Apple has been granted a second and more expansive patent covering its integration of a fingerprint sensor into the power button of a laptop.
It’s a vision that was realized in the fourth generation MacBook Pro launched in the autumn of 2016. Apple’s fingerprint scanning Touch ID system was well established on its smartphones by then, but the idea of bringing it to one of Apple’s signature laptops was something new; and indeed, laptops featuring embedded fingerprint scanners are still relatively uncommon today, at least in comparison to fingerprint scanning smartphones.
As Patently Apple reports, Apple was granted its first patent for the MacBook Touch ID system in November. This latest approval concerns a patent that seems to cover the entire implementation in fine detail, illustrating the various components involved in bringing Touch ID into the laptop’s power button to enable access control for the device. The patent application was first filed in Q3 of 2016.
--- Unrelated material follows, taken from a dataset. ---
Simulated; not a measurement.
{"formula": "La4CoIn3", "space_group": "P4/mmm", "property": "orbital make-up of the electronic states", "method": {"name": "r²SCAN, with Löwdin's projections of the states", "program": "our DFT code", "known_error": "In our tests on 61 crystals, our DFT code and VASP agreed within 0.05 eV on a centre and 1 point on a share nine times in ten, but another choice of orbitals often changes a share by 10 to 60% of itself, and typically moves a centre by 0.1 eV, or by 0.3 for an early metal's d and 0.7 for a metal's p."}, "notes": ["Our DFT code projects the states on free atoms' orbitals, made orthogonal by Löwdin's method, and our own script averages over energy, so counts and shares are approximate.", "A shell's centre is the mean energy of the middle 80% of its filled states, over all its element's atoms, and its marks are the means around their 10% and 90% points. Its count includes its share of the bonds, so a formally empty shell has one too.", "Energies are from the Fermi level, and states are counted down to −12 eV, or −17 for La 5d, In 5s and In 5p. A shell may have gaps between its marks, so its centre is a mean and needn't be a level. Weight in a distant band can pull a mark far out, and the centre too.", "Densities of states are of both spins, and are converged to about 5%, except beside narrow peaks and in dips. Those at the Fermi level are averaged over about 0.1 eV, so beside a steep edge they take in its tail.", "The rest of the states lies in shells that aren't named, such as most elements' outer s, or in no orbital, as between the atoms. Most metals' empty p shells aren't projected on, so their neighbours' counts and shares take in part of that weight.", "The d shell of La is wide enough to take in part of the neighbours' states, so its weight in the filled states and at the Fermi level can be too high.", "The f shell of La is empty in the free atom, so its count is mixed in from other states, and its weight in the filled states and at the Fermi level depends much on the projection.", "These states are calculated without spin–orbit coupling, which would split In 5p.", "The remaining notes are on the crystal's structure and ground state.", "r²SCAN puts the magnetic metals Cr, Fe and Co too low in energy beside many of their compounds, so one that has been made can seem unstable, most of all where that element is among its competing phases.", "r²SCAN can give a metal moments that are too large, or that the real one lacks, and can choose the wrong order."], "structure": {"cell": {"a": 3.718, "c": 16.769}, "sites": [["La", "2g", 0, 0, 0.101], ["La", "2g", 0, 0, 0.3667], ["Co", "1c", 0.5, 0.5, 0], ["In", "1d", 0.5, 0.5, 0.5], ["In", "2h", 0.5, 0.5, 0.2344]], "relaxed_in": "r²SCAN", "starting_structure": "a guess, made by putting other elements into a known structure and scaling its cell"}, "values": {"filled_shells": {"La 5d": {"electrons_per_atom": 2.2, "centre_eV": -1.72, "lower_mark_eV": -4.8, "upper_mark_eV": -0.3}, "La 4f": {"electrons_per_atom": 0.2, "centre_eV": -1.04, "lower_mark_eV": -3.0, "upper_mark_eV": -0.2}, "Co 3d": {"electrons_per_atom": 7.7, "centre_eV": -2.03, "lower_mark_eV": -3.2, "upper_mark_eV": -1.1}, "In 5s": {"electrons_per_atom": 1.2, "centre_eV": -5.3, "lower_mark_eV": -6.3, "upper_mark_eV": -3.2}, "In 5p": {"electrons_per_atom": 2.0, "centre_eV": -1.43, "lower_mark_eV": -3.9, "upper_mark_eV": -0.4}}, "states_at_the_fermi_level_per_eV_per_atom": 0.56, "mean_states_per_eV_per_atom_in_ranges_from_the_fermi_level": {"−1.5 to 0 eV": 0.97, "−0.3 to 0 eV": 0.61, "0 to 0.3 eV": 0.7, "0 to 1.5 eV": 1.0}, "shares_at_the_fermi_level_percent": {"La 5d": 58, "In 5p": 22, "La 4f": 7, "Co 3d": 4, "In 5s": 3, "the rest": 7}, "states_at_the_fermi_level_per_eV_per_atom_of_its_element": {"La 5d": 0.64, "La 4f": 0.079, "Co 3d": 0.16, "In 5s": 0.039, "In 5p": 0.33}}, "ground_state": {"method": "r²SCAN", "program": "our DFT code", "energy_above_hull_meV_per_atom": 58, "magnetic_order": "ferromagnetic"}, "notes_on_the_results": {"notes": ["Within 1.5 eV of the Fermi level the density of states, per eV and atom and averaged over about 0.1 eV, is highest (2.00) at the upper end of that range. Within 1.5 eV of the Fermi level it is lowest (0.56) at the Fermi level."]}, "run_times": {"this_property": ["Our DFT code, r²SCAN single point with density of states (8 atoms, 300 k-points, 1,296-point k-mesh for the density of states, spin-polarised): 61 s on 16 vCPUs (AMD EPYC)."]}}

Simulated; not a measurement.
{"formula": "Hf2Co5AlB2", "space_group": "P4/mbm", "property": "relaxed structure and formation energy", "method": {"name": "r²SCAN", "program": "dft", "known_error": "On magnetic metals in our tests, it missed measured formation enthalpies by 0.08 eV per atom and volumes by 2% on average. Its competing phases and elements may have used any of our builds. Put on one zero, their energies agreed within 0.13 meV per atom in nine of ten, but about one magnetic run in fifty ended in another state."}, "notes": ["A learned potential took the relaxation's first steps, and DFT finished it. No distortion of lower symmetry was looked for, except any that an order of spins or orbitals brings, so the crystal may be unstable against one.", "The values with spin–orbit coupling rest on a further run, with no atom moved and the spins started along c. All the others leave it out.", "The hull is built from a list of measured and predicted phases of these elements, in the same method. Most of those were relaxed by a learned potential and then loosely by DFT, which in a few left the potential's cell as it was.", "In our tests the cohesive energies of 22 transition metals missed by 0.4 eV per atom on average, and a compound carries its elements' errors in proportion.", "The states at the Fermi level are averaged over about 0.1 eV.", "A label such as Co1 counts that element's sites, in the structure's order.", "Our list of phases has no other structure of this formula, so none was compared.", "r²SCAN puts the magnetic metals Cr, Fe and Co too low in energy beside many of their compounds, so one that has been made can seem unstable, most of all where that element is among its competing phases. In our tests, the formation energies of CoSb, Co₂P, Zr₂Co, HfCo₂, FeGe, FeSi and Cr₃Si lay about 0.1 to 0.2 eV per atom above measured ones, but those of Pt's alloys with Cr or Fe (CrPt₃, FePt, FePt₃ and Fe₃Pt) lay about as far below.", "r²SCAN can give a metal moments that are too large, or that the real one lacks, and can choose the wrong order."], "values": {"formation_energy_eV_per_atom": -0.549, "energy_above_hull_meV_per_atom": 0, "cohesive_energy_eV_per_atom": 5.78, "band_gap_eV": 0.0, "states_at_fermi_level_per_eV_per_atom": 0.27, "unenhanced_sommerfeld_coefficient_mJ_per_K2_per_mol_of_atoms": 0.64, "density_g_per_cm3": 10.3, "volume_Å3_per_atom": 11.29, "magnetic_order": "ferromagnetic", "kind_of_order_is_decided_in_this_method": true, "net_moment_μB_per_formula_unit": 1.46, "formation_energy_with_spin_orbit_eV_per_atom": -0.552, "band_gap_with_spin_orbit_eV": 0.0, "states_at_fermi_level_with_spin_orbit_per_eV_per_atom": 0.27, "dimensions_of_bonding": 3, "is_polar": false, "nearest_neighbours_Å": {"Co–B": 2.08, "Hf–B": 2.51, "Co–Al": 2.52}, "neighbours": {"Hf": "3 B (1 at 2.51 and 2 at 2.61 Å), 10 Co (2 at 2.64, 4 at 2.70 and 4 at 2.74 Å), 2 Hf at 3.00 Å and 2 Al at 3.19 Å", "Co1": "4 B at 2.09 Å, 4 Co at 2.47 Å and 4 Hf at 2.64 Å", "Co2": "2 B at 2.08 Å (92° apart), 2 Co at 2.47 and 2.56 Å, 2 Al at 2.52 Å and 4 Hf (2 at 2.70 and 2 at 2.74 Å)", "Al": "8 Co at 2.52 Å, 2 Al at 3.00 Å and 4 Hf at 3.19 Å", "B": "6 Co (4 at 2.08 and 2 at 2.09 Å) and 3 Hf (1 at 2.51 and 2 at 2.61 Å) [BCo₆Hf₃ tricapped trigonal prism]"}, "lowest_mixture_of_other_formulas": [{"formula": "Co2HfAl", "space_group": "Fm-3m", "share_of_atoms": 0.4, "formation_energy_eV_per_atom": -0.554, "structure_is_from": "the Materials Project"}, {"formula": "HfB2", "space_group": "P6/mmm", "share_of_atoms": 0.3, "formation_energy_eV_per_atom": -1.07, "structure_is_from": "the Materials Project"}, {"formula": "Co", "share_of_atoms": 0.3}], "energy_above_that_mixture_meV_per_atom": -6}, "structure": {"cell": {"a": 8.674, "c": 3.002}, "sites": [["Hf", "4g", 0.1771, 0.6771, 0], ["Co", "2c", 0, 0.5, 0.5], ["Co", "8j", 0.0681, 0.2233, 0.5], ["Al", "2a", 0, 0, 0], ["B", "4g", 0.3816, 0.8816, 0]], "relaxed_in": "r²SCAN", "before_relaxation": {"source": "a calculated one from the Alexandria database", "space_group": "P4/mbm", "cell": {"a": 8.636, "c": 3.072}, "sites": [["Hf", "4g", 0.1771, 0.6771, 0], ["Co", "2c", 0, 0.5, 0.5], ["Co", "8j", 0.0685, 0.2236, 0.5], ["Al", "2a", 0, 0, 0], ["B", "4g", 0.3805, 0.8805, 0]]}}, "notes_on_the_results": {"notes": ["The formation energy is relative to hcp Hf, ferromagnetic fcc Co (lower in r²SCAN than its usual form), fcc Al and α-rhombohedral B.", "The relaxed crystal is itself among the listed phases, one from Alexandria.", "Its electrons could fill whole bands, but these overlap the next by at least 1.47 eV."]}, "run_times": {"relaxation_and_ground_state": ["The learned potential PET-OMat, first guess at the structure, which DFT may not use (20 atoms): 9 s on 4 vCPUs (AMD EPYC).", "r²SCAN single point, 2 runs (20 atoms): 12 s (224 k-points, light settings) and 47 s (40 k-points, spin-polarised) on 4 vCPUs.", "r²SCAN single point, 15 runs: from 11 s (20 atoms, 320 k-points, spin-polarised, light settings) to 64 s (40 atoms, 160 k-points, spin-polarised, light settings) on 16 vCPUs, summing to 8.3 min.", "r²SCAN relaxation, 6 runs: from 12 s (20 atoms, 162 k-points, 6 steps) to 4.2 min (40 atoms, 81 k-points, spin-polarised, 6 steps) on 16 vCPUs (AMD EPYC), summing to 8.4 min.", "r²SCAN single point, 5 runs (spin-polarised, light settings): from 2.8 min (40 atoms, 128 k-points) to 13 min (20 atoms, 224 k-points) on 16 vCPUs (AMD EPYC), summing to 28 min.", "r²SCAN single point with band energies (20 atoms, 400 k-points, bands at 125 k-points, spin-polarised): 29 s on 16 vCPUs (AMD EPYC).", "r²SCAN single point with density of states (20 atoms, 108 k-points, 864-point k-mesh for the density of states, spin-polarised): 22 s on 16 vCPUs (AMD EPYC).", "r²SCAN+SOC single point with density of states (20 atoms, 108 k-points, 864-point k-mesh for the density of states): 2.8 min on 16 vCPUs (Intel Xeon).", "Together these used 13 vCPU-hours."]}}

Of course, a lot has changed since then, and this patent may soon be more or less irrelevant with respect to Apple’s new devices. With its launch of the iPhone X last autumn, the company signalled that it was shifting focus to facial recognition with its new Face ID system, and the company is expected to make this the primary mode of biometric authentication on the iPhone and iPad devices in the pipeline for this year. If that’s true, then it’s probably only a matter of time before Face ID comes Apple’s MacBook line, making Touch ID’s future in that domain very uncertain.